This week is America Saves Week — coordinated by America Saves and the American Savings Education Council. Started in 2007, this week of focusing on savings provides an annual opportunity for organizations around the country to promote good savings behaviors to their members.
The premise is pretty straightforward: Set a savings goal, make a plan and fund it with an automatic savings program. Individuals are challenged to make a pledge to save on the America Saves website and start reviewing their savings status on an annual basis.
Who doesn’t want to get behind a promotion like this? In support of America Saves Week, to encourage a higher savings rate and, in turn, increased retirement preparedness, I thought I’d share the most popular personal finance stories from my Transitioning to Retirement blog from the past year (with a few of my personal favorites thrown in). Let’s start with the reader’s favorites (by number of views):
1. 7 Financial Decisions Made In Your 30s That Could Haunt You In Your 50s. You often hear the expression “life is short” — and people use it as justification for doing many things they probably shouldn’t be doing. But the truth is, for many people is life is actually long. This post reminds readers to make decisions accordingly.

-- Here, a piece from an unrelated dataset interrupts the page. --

{"compound": "Nb4C3N", "space_group": "Fmm2", "method": "RPA@r²SCAN", "energy of mixing from NbN and NbC in the P-6m2 structure [meV/atom]": -13.71}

2. 7 Financial Skills Every 20-Year-Old Needs To Learn. People often ask me why I write for Millennials when my blog is about transitioning to retirement. Any parent can answer that question. Would you retire if you felt your children were vulnerable financially? Baby boomers feel uneasy when our adult children aren’t secure. My blog often includes posts that give Millennials fresh perspective on money to help them be financially self-sufficient. This post was popular on Twitter, both with Millennials and baby boomers.
3. 13 Ways College Students Waste Money And Opportunities. With student loan debt passing the trillion-dollar mark, college students and their parents are desperate for ideas to reduce expenses and maximize opportunities to put their college degrees to good use. When students can snag that diploma while minimizing expenses, everyone is better off.